FilmJuice have my review of the Jean Vigo’s L’Atalante, which is being re-released in cinemas by those noble folks at the BFI.

Though not quite as subversive or as loveable as Renoir’s Boudu Saved From Drowning (with which Vigo’s film shares the incomparable Michel Simon), L’Atalante still offers a fascinating portrait of a style of life that has long since been extinguished.  Set on a French canal barge, the film explores the tension between a young woman’s desire to be with her husband and her desire to see the outside world. Evidently a man of his times, L’Atalante concludes that young women probably should stay close to their husbands but while Vigo seemingly has little affection for the life less civilised, he does an absolutely brilliant job of capturing all of its glamour and mystery:

While the film ostensibly takes its name from Jean’s ship, the ship’s name refers to the Greek mythical figure of Atalanta who refused to marry until one of her suitors could beat her in a footrace. Like many strong female mythological characters, Atalanta is something of a feminist icon but Vigo presents Juliette’s escape in decidedly ambiguous terms. Indeed, while Jean is clearly a stick-in-the-mud Vigo’s depiction of Juliette’s travails in the outside world make it clear that he thinks that the best place for her is with her husband. The only thing preventing the sexism fairy from getting to this film is the fact that Jean effectively falls apart once he realises what he has lost in Juliette. While the strength of Daste’s performance and the affective power of Vigo’s depiction of Jean’s despair prevent the film from ending on a sour note it is interesting to see that it is Father Jules and not Jean who manages to track down and ‘save’ Juliette suggesting (in accordance with the myth) that it may be the colourful Jules and not the drably professional Jean who is Juliette’s true soul-mate.

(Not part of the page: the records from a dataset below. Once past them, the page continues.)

Computed values

Pb2CdTeO6 (R-3); DFT-r2SCAN; density: 8.83 g/cm³; cohesive energy: 3.87 eV/atom [experiment: Pb2CdTeO6 (monoclinic): density = 8.932 g/cm³ (calculated from X-ray cell)]
La3S4 (I-43d); r²SCAN+rVV10; net magnetic moment: 0.00 μB per atom
NbCu2OCl4 (C2/m); r²SCAN+D4; theoretical least direct gap: 0.41 eV
BaAu (Cmcm); DFT-PBEsol; resistivity at 300 K: 22.4 μΩ cm
tetrarooseveltite (BiAsO4); the Bethe-Salpeter equation (on r²SCAN's bands); binding energy of the lowest singlet exciton by the Bethe-Salpeter equation: 0.318 eV
NaNH2 (Fddd); DFT-HSE06; theoretical band gap: 3.42 eV
Li2PO2N (Cmc21); DFT-r2SCAN; electronic permittivity: 2.85; lowest optical vibration at Γ: 203 cm⁻¹; highest vibration at Γ, with the longitudinal shift: 1189 cm⁻¹
MoO3 (Pc); DFT-r2SCAN; static dielectric constant: 20.2 [experiment: MoO3 (Pnma): static permittivity = 35 (298 K)]
BeCaC (P4/nmm); r²SCAN+rVV10; volume: 14.3 Å³ per atom
orthorhombic perovskite NbRbO3; DFT-HSE06; theoretical band gap: 4.07 eV
Mo5Ge3 (I4/mcm); DFT-PBE; volume: 15.3 Å³ per atom
CeRh6Si4 (P-6m2); DFT-r2SCAN; volume: 14.5 Å³ per atom
Sm2SbN (P4/nmm); PBEsol, Reuss's bound at 300 K; Reuss bulk modulus at 300 K by PBEsol: 73 GPa
CuLa2CsSe4 (Cmcm); DFT-r2SCAN; volume: 30.4 Å³ per atom [experiment: volume = 29.83 Å³/atom (diffraction)]
MgCu2SiSe4 (Pmn2_1); DFT-HSE06; theoretical least direct gap: 2.11 eV
RbMgI3 (P63/mmc); r²SCAN+rVV10; mean mass of the heavier carrier: 1.01 mₑ; ratio of the heavier carrier's mean mass to the lighter one's: 1.97
Be2MgAs2 (P-3m1); DFT-HSE06 (remark: without LO-TO splitting); highest zone-center phonon frequency: 485 cm⁻¹
SrCaAg2I6 (R-3); DFT-HSE06; theoretical least direct gap: 4.14 eV
Ir3RhB (P3m1), compare: mixture; RPBE; volume in RPBE: 13.08 Å³ per atom; formation energy in RPBE: -0.099 eV per atom
MgSnP2Se6 (P-1); DFT-r2SCAN; volume: 24.7 Å³ per atom
TiBaB2O6 (Cm); DFT-r2SCAN; electronic permittivity by r2SCAN: 3.31
RbSeCN (Cm); r²SCAN+rVV10; formation energy: -0.39 eV per atom
HfTaNiP (P21/m); DFT-r2SCAN; volume: 15.1 Å³ per atom
Ga2Mg (Cmcm); DFT-PBEsol; logarithmic mean energy of the phonons that couple: 8.7 meV; London penetration depth without defects: 31 nm; coherence length without defects: 153 nm; spread of the superconducting gap over the Fermi surface: 26 %; product of λ and the phonons' mean square energy: 138 meV²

First-principles data

Ba1 Ge1 Se3 (Cmce) / GW (G0W0 from HSE06) / calculated electronic band gap: 2.29 eV
Mn5 O24 P6 Ti1 (P2_1) / r²SCAN+U / largest site-resolved magnetic moment: 3.90 Bohr magnetons / saturation magnetization: 0.00 T / energy of the lowest non-ferromagnetic order relative to the ferromagnetic state: -3 meV per magnetic atom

Calculated properties

With r²SCAN, we obtain for CaLaCu (P21/m, monoclinic) a density of 4.24 g cm⁻³, a formation energy ΔEcp relative to the most competing phases of 58 meV atom⁻¹, an atomization energy per atom of 3.35 eV/atom and a density of states at the Fermi level of 0.79 per eV per atom.

Calculations on Sr3La2Sn3 (Cmcm, orthorhombic) with r²SCAN yield a density of 5.02 g cm⁻³, an atomization energy per atom of 3.66 eV/atom and a density of states at the Fermi level of 0.08 per eV per atom.

With r²SCAN, we obtain for YU2S2 (R-3m, rhombohedral) a density of 10.29 g cm⁻³, an atomization energy per atom of 5.73 eV/atom and a density of states at the Fermi level of 0.835 per eV per atom.

With r²SCAN, we obtain for In3GaS4 (P21/m, monoclinic) a density of 4.65 g cm⁻³, a formation energy ΔEcp relative to the most competing phases of 28 meV atom⁻¹ and an atomization energy per atom of 3.43 eV/atom.

With r2SCAN+rVV10, we obtain for TaBr4F (I4/m) a density of 5.12 g cm⁻³ and an atomization energy per atom of 4.03 eV/atom.

Calculations on Na3Sc2F9 (R32) with r²SCAN yield a density of 2.16 g cm⁻³, a formation energy ΔEcp relative to the most competing phases of 110 meV atom⁻¹ and an atomization energy per atom of 5.00 eV/atom.

With r²SCAN, we obtain for Sc3Pd2Au7 (P4/mmm, tetragonal) (NM calculation) a density of 13.55 g cm⁻³, an atomization energy per atom of 4.28 eV/atom and a density of states at the Fermi level of 0.629 per eV per atom.

With r2SCAN+rVV10, we obtain for LuAgSe2 (P212121) a density of 7.80 g cm⁻³, a formation energy ΔEcp relative to the most competing phases of 7 meV atom⁻¹ and an atomization energy per atom of 4.64 eV/atom. When it is measured, the density is 7.64 g/cm³ (orthorhombic, AgErSe2 type, X-ray density).

Calculations on La3Al (Pnma, orthorhombic) with PBE yield a density of 5.79 g cm⁻³, a formation energy ΔEcp relative to the most competing phases of 78 meV atom⁻¹, an atomization energy per atom of 4.16 eV/atom and a density of states at the Fermi level of 1.24 per eV per atom. As measured, La3Al (hexagonal, P63/mmc) has a density of 5.971 g/cm³ (X-ray density).

With r2SCAN+U, we obtain for V2O3F (Pc, monoclinic) a density of 4.53 g cm⁻³ and a formation energy ΔEcp relative to the most competing phases of 28 meV atom⁻¹. As measured, V2O3F (rutile, P42/mnm) has a density of 4.57 g/cm³ (X-ray density, X-ray cell).

With r²SCAN, we obtain for Ca2Bi5 (P4/mbm, tetragonal) a density of 8.34 g cm⁻³, a formation energy ΔEcp relative to the most competing phases of 111 meV atom⁻¹, an atomization energy per atom of 2.65 eV/atom and a density of states at the Fermi level of 0.45 per eV per atom.

Calculations on Ba(OH)F·H2O (Pmc21, orthorhombic) with r2SCAN+rVV10 yield a density of 4.20 g cm⁻³, a formation energy ΔEcp relative to the most competing phases of 21 meV atom⁻¹ and an atomization energy per atom of 4.33 eV/atom.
DFT results

InGaAl2N4 [P-42m] by SevenNet-0 (machine-learned potential) → volume 12 Å³ per atom
YInN2 [P21/m], +1.5% biaxial strain in the (010) plane by PBEsol → volume 14 Å³ per atom
trirutile zinc tantalate by PBEsol → volume 11 Å³ per atom; vs experiment: ZnTa2O6 (Pbcn): volume 11.32 Å³/atom (diffraction)
tetragonal lead titanate [P4mm] by PBEsol → volume 13 Å³ per atom; vs experiment: volume 12.62 Å³/atom (298 K, diffraction)
B4NSb3 [Pmm2] by PBE → volume 15 Å³ per atom
In4Ga2P3As3 [Cm], -1.5% biaxial strain in the (001) plane by PET-MAD-S 1.6 (machine-learned potential) → volume 25 Å³ per atom
SnO2 [Fd-3m] by r2SCAN+D3(BJ) → volume 28 Å³ per atom; vs experiment: SnO2 (P42/mnm): volume 11.97 Å³/atom (diffraction)
Sr2GdAu2 [Pnnm] by PBE+U → volume 30 Å³ per atom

Simulation summary

When ReW₂MoTe₈ (space group Pm) is calculated with r²SCAN+rVV10 (remark: doubtful: it includes the strain energy of another functional's geometry), the ΔH_mix relative to W₃MoTe₈ (Pm) and Re₃MoTe₈ (Pm) is -1.798 meV/atom.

Computed values

| compound | space group | method | formation energy [eV/atom] | lab value |
|---|---|---|---|---|
| Pb₃LaTe₄ | Pm3̄m | PET-OMAD-S (machine-learned potential) | -0.63 | - |
| MoTiSi | I4₁md | GGA-PBEsol | 0.14 | - |
| ZrHfC | R3m | r2SCAN meta-GGA | -0.77 | - |
| rock-salt BaS | Fm-3m | r2SCAN meta-GGA | -2.43 | formation enthalpy -110 kcal/mol, or -2.39 eV/atom (298 K) |
| Cd₃V | I4/mmm | r2SCAN meta-GGA | 0.18 | - |
| TiSiC2 | P-4m2 | GGA-PBE | -0.06 | - |
| KRbTe | F4̄3m | rSCAN | -1.17 | - |
| Heusler InPd₂Lu | - | PET-OMAD-S (machine-learned potential) | -0.81 | - |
We ran r2SCAN on CsRbInBiI6 (No. 146) (remark: doubtful) and found that its ΔH_mix relative to Cs2InBiI6 (R3) and Rb2InBiI6 (R3) is 2.269 meV atom⁻¹.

LuFeGe$_2$ [Cmcm]; DFT (PBEsol); net moment: 0.0 μB/atom
Ag$_3$Mn(NO$_3$)F$_6$(011) [P1]; r2SCAN meta-GGA; surface energy: 0.2 J/m2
YbNi4Cd (F-43m), (110) surface, ending in half a plane of Ni over YbNi2Cd; r2SCAN; outward relaxation of surface Ni atoms relative to the slab center -0.24 Å
SnZnP14 (Pnma), substitutional Si impurity at the P site (Si_P), Wyckoff position 8d at (0.02, 0.58, 0.85), chemical potential limit that minimizes the defect formation energy; r2SCAN with HSE06 band edges; defect formation enthalpy with the Fermi energy at midgap 1.07 eV
scandium(III) sulfide (P-1), substitutional Mg impurity at the Sc site (Mg_Sc), 2i Wyckoff site with reduced coordinates (0.33, 0.75, 0.75); DD-RSH-CAM (remark: further charges may be stable); transition level ε(2+/1-) measured from the VBM 0.10 eV; transition level ε(2+/1-) measured down from the CBM 2.54 eV
CaCl2·2H2O (Pbcn); r2SCAN+rVV10; electron affinity (EA) of a single layer 1.72 eV; single-layer thickness (outermost atoms, center to center) 3.39 Å; interlayer d-spacing of the bulk 5.91 Å; closest interlayer contact distance 2.22 Å
CaSrO (Ca content 49.2%) (Fm-3m), random-alloy phase; HSE06; computed Eg 4.99 eV
4H-SiC (P63mc), As on Si's site next to P on C's site; r2SCAN (remark: As_Si–P_C(+2) can rearrange into a lower defect; As_Si–P_C(0) can rearrange into a lower defect); transition level ε(2+/0) measured from the VBM 2.08 eV
CdZnSe2 (P3m1), (10-12) surface, ending in half a plane of Zn over CdSe, from the bulk band edges; HSE06; E_vac − E_CBM 4.30 eV
sodium thioarsenite (P213), substitutional Se impurity at the As site (Se_As); r2SCAN with HSE06 band edges (remark: further charges may be stable); ZPL of the conduction-band-to-defect transition (initial charge state 0) 1.59 eV; relaxation energy for electron capture in charge state 0 0.89 eV; mean phonon energy ħω for electron capture at q = 0 21 meV; Huang–Rhys factor (lower bound) for electron capture in the 0 charge state 42.0; classical electron capture barrier for charge state 0 0.14 eV; photoluminescence peak energy for radiative recombination of a conduction-band electron with the defect in charge state 0 0.70 eV
chalcopyrite copper gallium diselenide, native Ga interstitial (Ga_i), Δμ at the growth limit of lowest defect ΔHf; r2SCAN with HSE06 band edges; defect formation enthalpy with the Fermi energy at midgap 2.65 eV
beta-strontium cyanamide (01-12) surface (R-3m), terminated by N over SrC, from the bulk band edges; HSE06; E_vac − E_CBM 0.79 eV
olivine magnesium orthogermanate, Ge antisite on the Mg site (Ge_Mg), 4c site (0.22, 0.25, 0.49); r2SCAN with HSE06 band edges (remark: further charges may be stable); transition level ε(2+/0) measured from the VBM 3.70 eV; transition level ε(2+/0) measured down from the CBM 1.78 eV
ZnBaPF (P4/nmm), substitutional Er impurity at the Ba site (Er_Ba), Δμ at the growth limit of lowest defect ΔHf; r2SCAN with HSE06 band edges (remark: further charges may be stable); formation energy (charge +1, Fermi level at VBM) -0.17 eV; formation energy (charge 0, Fermi level at VBM) 1.04 eV
B-tantalum pentoxide (C2/c), substitutional Ga impurity at the Ta site (Ga_Ta), Δμ at the growth limit of lowest defect ΔHf; r2SCAN with HSE06 band edges (remark: further charges may be stable); formation energy (charge 0, Fermi level at VBM) 4.01 eV; formation energy (charge -1, Fermi level at VBM) 4.86 eV; formation energy (charge -2, Fermi level at VBM) 6.09 eV
ordered In0.75Al0.25N (Cm), N vacancy (V_N), 2a site at x = 0.43, y = 0, z = 0.1, in equilibrium with the competing phases the host would decompose into; r2SCAN with HSE06 band edges (remark: further charges may be stable); defect formation enthalpy with the Fermi energy at midgap -0.02 eV
Ni2Co3Fe2 (C2/m); r2SCAN; atomic volume 11.0 Å3/atom
cubic perovskite rubidium nickel fluoride (210) surface, terminated by half a plane of RbF over NiF2, from the bulk band edges; r2SCAN+U; E_vac − E_CBM 1.69 eV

Given that our media landscape is increasingly concerned with the new and the fresh regardless of its quality, it can feel oddly contrarian to go and see an 80 year-old film at the cinema. After all, these types of film are all available of DVD so why would you bother to go and see them at the cinema when you could go and see Ghost Protocol instead? The answer is that there is still something unique about seeing old films in the way that their creators intended. To be held spell-bound by images of people long dead in a world long disappeared is a really strange but entirely rewarding experience that I simply cannot recommend highly enough. Go and see this film in the cinema and, believe me, you will be glad that you did.